The title is self explaining. I would like to know why R has chosen to recycle boolean values for selection/subsetting?
The documentation for "["
states Such vectors are recycled if necessary to match the corresponding extent. i, j
Are there any advantages of doing this? I could think of one as mentioned below, but I'd think the disadvantages might outweigh the benefits of ease of use.
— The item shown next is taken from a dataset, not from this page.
3.772, 9.775], [2.628, 3.218, 10.224], [-0.289, 4.087, 10.741], [0.199, 1.54, 10.597], [-2.628, 1.862, 10.798], [-3.327, 6.199, 11.192], [-1.983, 3.939, 12.719], [1.819, 3.784, 12.642], [-5.752, 3.844, 12.838], [0.055, 1.803, 13.452], [-0.074, 5.799, 13.643], [-3.964, 5.814, 13.696], [-0.092, 3.768, 15.602], [-0.715, 0.498, 15.678], [-3.216, 3.305, 15.848], [-2.172, 6.157, 15.67], [-5.739, 5.485, 15.702], [0.544, 2.192, 18.291], [-4.094, 6.587, 18.207], [-1.669, 4.551, 18.308], [-2.576, 1.216, 18.097], [-5.154, 3.733, 18.266], [-0.752, 0.658, 20.635], [-5.5, 5.425, 20.865], [-3.141, 3.098, 20.666], [0.122, 3.994, 20.847], [-2.43, 6.238, 20.911]]}}], "notes_on_the_results": {"notes": ["in cells 1 and 2 the two interfaces together are rich in the semiconductor's anions, as the search could choose among a face's endings and add atoms; a real contact with fewer to draw on could have another barrier", "in all of its cells the two crystals have mixed, so the interface isn't abrupt: the barrier there is that of the mixed layer found, and not of the contact's own crystal and face, and the interface energy includes the heat of that reaction, as far as this thin cell and short search let it go", "the search could add or remove atoms at the chemical potentials given, as if from a reservoir, and the interface energy includes what that gained; had the two crystals been their only source, with pure elements left over or the alloy's proportions shifted, the same cells would give −1.66 J/m², or less if those elements reacted in turn", "along (001) this ordered alloy is a stack of pure planes, and the search tried only three of each face's four endings, so which parent compound's layer meets the contact, and a surplus of up to a plane, may come from that limit or from only a slight preference"]}, "run_times": ["structure search with the learned potential PET-MAD, 2 runs (86 to 149 atoms): 399 to 424 s each on 16 vCPUs (AMD EPYC, Intel Xeon).", "r²SCAN relaxation in our DFT code, 2 runs (86 to 149 atoms): 540 to 746 s each on 16 vCPUs (AMD EPYC).", "r²SCAN single point in our DFT code (149 atoms): 1,074 s on 16 vCPUs (AMD EPYC).", "r²SCAN single point in our DFT code (86 atoms): 99 s on 16 vCPUs (AMD EPYC)."]}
"O", "O", "O", "O", "O", "O", "O", "O", "O", "O", "O", "O", "O", "O", "Ga", "Ga", "Ga", "Ga", "Ga", "Ga", "Ga", "Ga", "O", "O", "O", "O", "O", "O", "O", "O", "Ga", "Ga", "Ga", "Ga", "Ga", "Ga", "Ga", "Ga", "O", "O", "O", "O", "O", "O", "O", "O", "O", "O", "O", "O", "O", "O", "O", "O", "Ga", "Ga", "Ga", "Ga", "Ga", "Ga", "Ga", "Ga", "O", "O", "O", "O", "O", "O", "O", "O", "Ga", "Ga", "Ga", "Ga", "Ga", "Ga", "Ga", "Ga", "O", "O", "O", "O", "O", "O", "O", "O", "O", "O", "O", "O", "O", "O", "O", "O", "Ga", "Ga", "Ga", "Ga", "Ga", "Ga", "Ga", "Ga", "O", "O", "O", "O", "O", "O", "O", "O", "Ga", "Ga", "Ga", "Ga", "Ga", "Ga", "Ga", "O", "O", "O", "O", "O", "O", "O", "O", "Zn", "Zn", "Zn", "Zn", "Zn", "Ga", "Pd", "Pd", "Pd", "Pd", "Pd", "Pd", "Pd", "Pd", "Pd", "Zn", "Zn", "Zn", "Zn", "Zn", "Zn", "Zn", "Zn", "Zn", "Pd", "Pd", "Pd", "Pd", "Pd", "Pd", "Pd", "Pd", "Pd", "Zn", "Zn", "Zn", "Zn", "Zn", "Zn", "Zn", "Zn", "Zn", "Pd", "Pd", "Pd", "Pd", "Pd", "Pd", "Pd", "Pd", "Pd", "Zn", "Zn", "Zn", "Zn", "Zn", "Zn", "Zn", "Zn", "Zn"], "cartesian_positions_angstrom": [[0.834, 2.934, -14.845], [-1.159, 8.742, -14.73], [-3.214, 6.815, -14.706], [2.867, 4.856, -14.694], [2.824, 8.742, -14.655], [4.882, 6.842, -14.575], [-1.194, 4.828, -14.573], [0.803, 6.759, -14.576], [0.802, 10.72, -14.572], [0.919, 1.221, -13.065], [0.916, 4.647, -13.059], [-1.3, 6.897, -13.028], [2.871, 6.801, -13.023], [-3.213, 4.876, -13.021], [4.791, 4.776, -13.015], [0.814, 8.737, -12.95], [1.942, 7.312, -11.261], [-4.122, 4.387, -11.244], [-1.858, 7.267, -11.182], [4.217, 4.416, -11.169], [1.424, 1.648, -11.07], [1.424, 4.234, -11.055], [-1.45, 1.67, -10.912], [-1.446, 4.207, -10.885], [3.076, 2.937, -10.782], [-2.96, 2.939, -10.671], [-0.025, 2.936, -10.644], [1.547, 5.906, -10.093], [-4.526, 5.796, -10.088], [4.539, 5.832, -10.022], [-1.536, 5.863, -10.02], [0.029, -0.003, -9.053], [0.03, 5.903, -9.052], [3.018, 5.864, -8.979], [-3.056, 5.883, -8.974], [3.043, 2.921, -8.898], [0.024, 8.71, -8.905], [-3.042, 2.917, -8.805], [0.03, 2.898, -8.778], [-1.45, 8.746, -7.899], [1.454, 8.751, -7.838], [1.57, 2.944, -7.783], [-1.517, 2.944, -7.774], [0.014, 5.791, -7.062], [0.009, 11.535, -7.058], [3.04, 5.755, -7.038], [-3.035, 5.761, -7.036], [4.552, 4.549, -6.992], [-1.498, 4.577,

df<- data.frame(C1=1:10,c2=101:110)
class(unclass(df)[1]) # df is a list of two lists, each a column of df
df
df[1] # selects 1st list (ie, first column)
df[2]
# However, indices are recycled if we use Logical indices
df[TRUE] # selects both columns
df[c(T,T),] # recycled row indices
df[c(T,T,F),] # recycled row indices
df[FALSE]
# This can actually lead to inadvertent errors
# For example, this has only 7 index elements instead of 10,
# but it's quite possible to miss out on the fact that these are being recycled
df[c(T,F,T,T,F,F,F),]
The only use of this recycling feature that I could think of was in skipping alternate rows
df[c(T,F),]
The context for asking this question is another one I saw on SO yesterday. It was later deleted as someone had pointed out the difference e between |
and ||
. I wonder if they realised they were also dealing with recycling here.
# An erronous use of && can land you in soup too
df [df$C1 >0 && df$c2 <102, ] #returns TRUE, will select all rows
Are there any other well known pitfalls of this nature that one should be wary of?